In fact there's always been stories that a lot of cannabis gets coated with hairspray after harvest and before sale to make it seem fresher and more sticky/resinous. I can't really confirm or deny whether this is current practice, although in the past I've smoked Nederwiet* that sure tasted like it'd been sprayed with some kind of chemicals (it could've been pesticides).
So where does that leave someone who likes to consume organic weed, without chemicals having been used in the growing? Good luck! A few coffeeshops, notably the Greenhouse, have advertised no pesticides in the pot they sell. Whether this is true or not is open to speculation. Unless they have complete control over every variety of weed they sell, it's unlikely they can guarantee anything. The Greenhouse does grow much of it's own weed and has it's own seed company, so they have one of the best reputations. However they don't claim all their weed is totally organic. So although no pesticides were used, chemicals may have been used in the fertilizer to enhance growth.
So unless you know the grower yourself, you're likely to be consuming a chemical cocktail with your cannabis. This is because Dutch weed is often attacked by predators and mold and must be treated at several points in the growth cycle.
The easy and cheap way, especially if you're growing a lot is to use chemicals. Ideally these chemicals should be flushed out of the plant with a minimum of several days of extra watering (flushing) before harvesting. But in the rush for profits this is rarely done properly anymore.
Indeed, the Dutch refuse to cure their pot, selling it still wet, which makes for good rolling in tobacco laced joints, but making it impossible for pure cannabis joints to hold a light. And of course selling uncured pot means it's heavier, thus again making it more profitable for both coffeeshops and growers.

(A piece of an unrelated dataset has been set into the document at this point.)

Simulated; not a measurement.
{"formula": "SrCa3Si2", "space_group": "Pmc2_1", "property": "Pockels effect", "method": {"name": "r²SCAN perturbation theory for χ⁽²⁾, the Raman tensors, the Born charges and the vibrations at Γ, in a clamped cell at 0 K and at low optical frequency", "program": "The DFT code, with our own scripts for combining those by Veithen, Gonze and Ghosez's formula", "known_error": "The error of these figures isn't known, since our tests against measurement counted no such run."}, "caution": "Some of these results are doubtful; see the notes after them.", "structure": {"cell": {"a": 4.876, "b": 9.045, "c": 7.881}, "sites": [["Sr", "2a", 0, 0.0704, 0], ["Ca", "2a", 0, 0.3294, 0.3695], ["Ca", "2b", 0.5, 0.1801, 0.6691], ["Ca", "2b", 0.5, 0.4265, 0.043], ["Si", "2a", 0, 0.357, 0.7565], ["Si", "2b", 0.5, 0.1485, 0.28]], "relaxed_in": "r²SCAN", "starting_structure": "a calculated one from the Alexandria database"}, "values": {"largest_r_pm_per_V": null, "largest_n3r_pm_per_V": null, "largest_n3r_over_the_permittivity_along_the_field_pm_per_V": null}, "ground_state": {"method": "r²SCAN", "program": "dft", "energy_above_hull_meV_per_atom": 6, "magnetic_order": "none"}, "notes_on_the_results": {"notes": ["This run failed a check, so its figures are only in these notes, as calculated, and aren't given as values. In r²SCAN the least direct gap is only 0.65 eV, under our limit of 0.7 eV, below which a response of third order depends strongly on the gap, and may not be converged.", "The electrons' response keeps r²SCAN's own gap, which is about 0.6 eV on its k-mesh, though a mesh can miss the band edges. The cell is clamped, as above its acoustic resonances, so the part that a piezoelectric strain adds is left out.", "r in pm/V, with its electrons' and its ions' parts in brackets, and x, y and z along a, b and c: r₄₂ = +1.36 (+0.81, +0.55), r₃₃ = +1.20 (+1.25, −0.04), r₂₃ = +1.08 (+0.85, +0.22), r₁₃ = +0.39 (+0.13, +0.26), r₅₁ = +0.22 (+0.13, +0.10), and symmetry gives the rest.", "The largest coefficient for any polarisation of the light and direction of the field is 1.78 pm/V, for light polarised at θ = 44° from z and φ = 90° from x, and a field at θ = 50° from z and φ = 90° from x. The clamped permittivity along that field is 24.5.", "Of that coefficient, taken as positive, the electrons give +1.30 pm/V and the ions +0.48. The ions' largest parts come from the vibrations at 140 cm⁻¹ (+0.28 pm/V, with its kinetic energy 76% on Ca and 15% on Si), 236 cm⁻¹ (−0.21 pm/V, with 64% on Si and 35% on Ca) and 111 cm⁻¹ (−0.20 pm/V, with 86% on Ca).", "The electrons' refractive index n at low frequency is 3.498 for light polarised along a, 3.481 along b and 3.571 along c. A field E changes the refractive index n by −n³rE/2.", "The product n³r reaches 78.0 pm/V, for about the same light and field as r.", "The ratio of n³r to the clamped permittivity along the field reaches 3.22 pm/V, for about the same light and field as r.", "The remaining notes are on the crystal's structure and ground state.", "At its size, the gap in r²SCAN is typically 20 to 40% too narrow, by our tests, and can be under half the real one."]}, "run_times": {"this_property": ["r²SCAN DFPT Raman tensors and χ⁽²⁾ with their ground state (12 atoms, 45 k-points, 270-point k-mesh for the density and further k-points of its own for the field's response): 14 min on 16 vCPUs (AMD EPYC).", "r²SCAN DFPT Γ-point phonons, permittivity and Born charges with their ground state (12 atoms, 120 k-points, further k-points of its own for the field's response): 2.4 min on 16 vCPUs (AMD EPYC).", "Together these used 4.3 vCPU-hours."]}}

I can state that there are some growers out there who specialize in organic weed. But finding such natural cannabis is very difficult as the demand outstrips the supply. And very little makes it to the coffeeshops. You can ask for it, but again there's no guarantee as the Dutch themselves don't seem to think it makes much of a difference. It's primarily tourists and expats who want organic marijuana.
So my advice is to ask for organic pot if that is your preference. If you can't get it go somewhere else. Let them know you prefer organic, and if enough people request it, perhaps the Dutch will get the message. Until then caveat emptor! Buyer beware!

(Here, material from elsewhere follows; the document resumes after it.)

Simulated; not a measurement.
{"formula": "C9H9F3N2O3S", "space_group": "P2_1", "property": "band gap under pressure", "method": {"name": "r²SCAN+rVV10, from cells of slightly less and more volume with the shape and atoms relaxed, at 0 K", "program": "dft", "known_error": "In our tests of r²SCAN on nine mostly stiff crystals without moments, the gap's dE/d ln V was on average 1.0 eV from the measured one and its dE/dP 7 meV per GPa, though a soft crystal's error per GPa can be many times that."}, "notes": ["Its molecules, chains or layers are only weakly bound to one another, so the modulus, and any slope per GPa, is rough.", "The remaining notes are on the crystal's structure and ground state.", "In a crystal of molecules, the gap in r²SCAN+rVV10 was typically 35 to 45% narrower than by G₀W₀ in our tests."], "caution": "Some of these results are doubtful; see the notes after them.", "values": {"gap_slope_with_pressure_meV_per_GPa": -33.9, "gap_slope_with_log_volume_eV": 0.52, "least_direct_gap_slope_with_log_volume_eV": 0.48, "hydrostatic_bulk_modulus_GPa": 15.4}, "structure": {"cell": {"a": 6.76, "b": 9.688, "c": 8.101, "beta": 99.53}, "sites": [["C", "2a", 0.0391, 0, 0.1071], ["C", "2a", 0.1698, 0.4901, 0.8457], ["C", "2a", 0.1687, 0.4786, 0.6569], ["C", "2a", 0.2464, 0.6274, 0.1085], ["C", "2a", 0.2889, 0.6109, 0.9289], ["C", "2a", 0.3147, 0.4003, 0.2478], ["C", "2a", 0.3695, 0.8587, 0.5672], ["C", "2a", 0.438, 0.3146, 0.3471], ["C", "2a", 0.4425, 0.085, 0.7028], ["H", "2a", 0.0982, 0.8984, 0.0853], ["H", "2a", 0.1198, 0.6545, 0.5321], ["H", "2a", 0.1425, 0.0536, 0.203], ["H", "2a", 0.1154, 0.3757, 0.6173], ["H", "2a", 0.1669, 0.3686, 0.1866], ["H", "2a", 0.1848, 0.0293, 0.5455], ["H", "2a", 0.2462, 0.3973, 0.9015], ["H", "2a", 0.2878, 0.7306, 0.1548], ["H", "2a", 0.3225, 0.4885, 0.6324], ["O", "2a", 0.0409, 0.5765, 0.5625], ["O", "2a", 0.2516, 0.787, 0.47], ["O", "2a", 0.3899, 0.2026, 0.7258], ["N", "2a", 0.324, 0.9923, 0.6028], ["N", "2a", 0.3709, 0.5332, 0.2231], ["S", "2a", 0.0199, 0.102, 0.9124], ["F", "2a", 0.2347, 0.7329, 0.8466], ["F", "2a", 0.3855, 0.1837, 0.3679], ["F", "2a", 0.4891, 0.5951, 0.9269]], "relaxed_in": "r²SCAN+rVV10", "starting_structure": "a measured one from the Crystallography Open Database"}, "ground_state": {"method": "r²SCAN+rVV10", "program": "dft", "energy_above_hull_meV_per_atom": 269, "band_gap_eV": 3.61, "magnetic_order": "none"}, "notes_on_the_results": {"notes": ["With 2% less and more volume (steps of 0.02 in ln V), and the shape and atoms relaxed, the pressure changes by +0.34 and −0.28 GPa, which is a bulk modulus of 15.4 GPa. Each 1% of volume changes a by 0.63%, b by 0.09% and c by 0.34%, and the angles too.", "The r²SCAN+rVV10 gap changes by −11 meV when squeezed and by +10 meV when stretched, so dE/d ln V is 0.52 eV and dE/dP is −33.9 meV per GPa.", "The least direct gap changes by −12 meV when squeezed and by +7 meV when stretched, so its dE/d ln V is 0.48 eV and its dE/dP is −30.9 meV per GPa. The two sides differ, so that slope is rough.", "A slope of under 1 eV in the volume is within the method's error, so even its sign is unsure.", "The remaining notes are on the crystal's structure and ground state.", "Its volume ends 5% smaller than in the measured structure from which it began. The calculation leaves out thermal and zero-point expansion."]}, "run_times": {"this_property": ["r²SCAN+rVV10 relaxation in a fixed cell, 9 runs (54 atoms, 80 k-points): from 31 s (4 steps) to 7.8 min (11 steps) on 16 vCPUs, summing to 17 min.", "r²SCAN+rVV10 single point with band energies, 3 runs (54 atoms, 20 k-points): from 12 s (bands at 42 k-points) to 29 s (bands at 75 k-points) on 16 vCPUs (AMD EPYC), summing to 54 s.", "Together these used 4.7 vCPU-hours."]}}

* Although I refer to the fresh cannabis sold in coffeeshops as Nederwiet (the Dutch term), much of it is no longer grown in the Netherlands, but rather in Switerland or Spain! The Dutch have cracked down on big grow operations in the Netherlands, and it may actually be a good thing since the Swiss and the Spanish grow more marijuana outdoors in real soil and sunshine. So I hereby christen cannabis of uncertain European origin, "Europot!"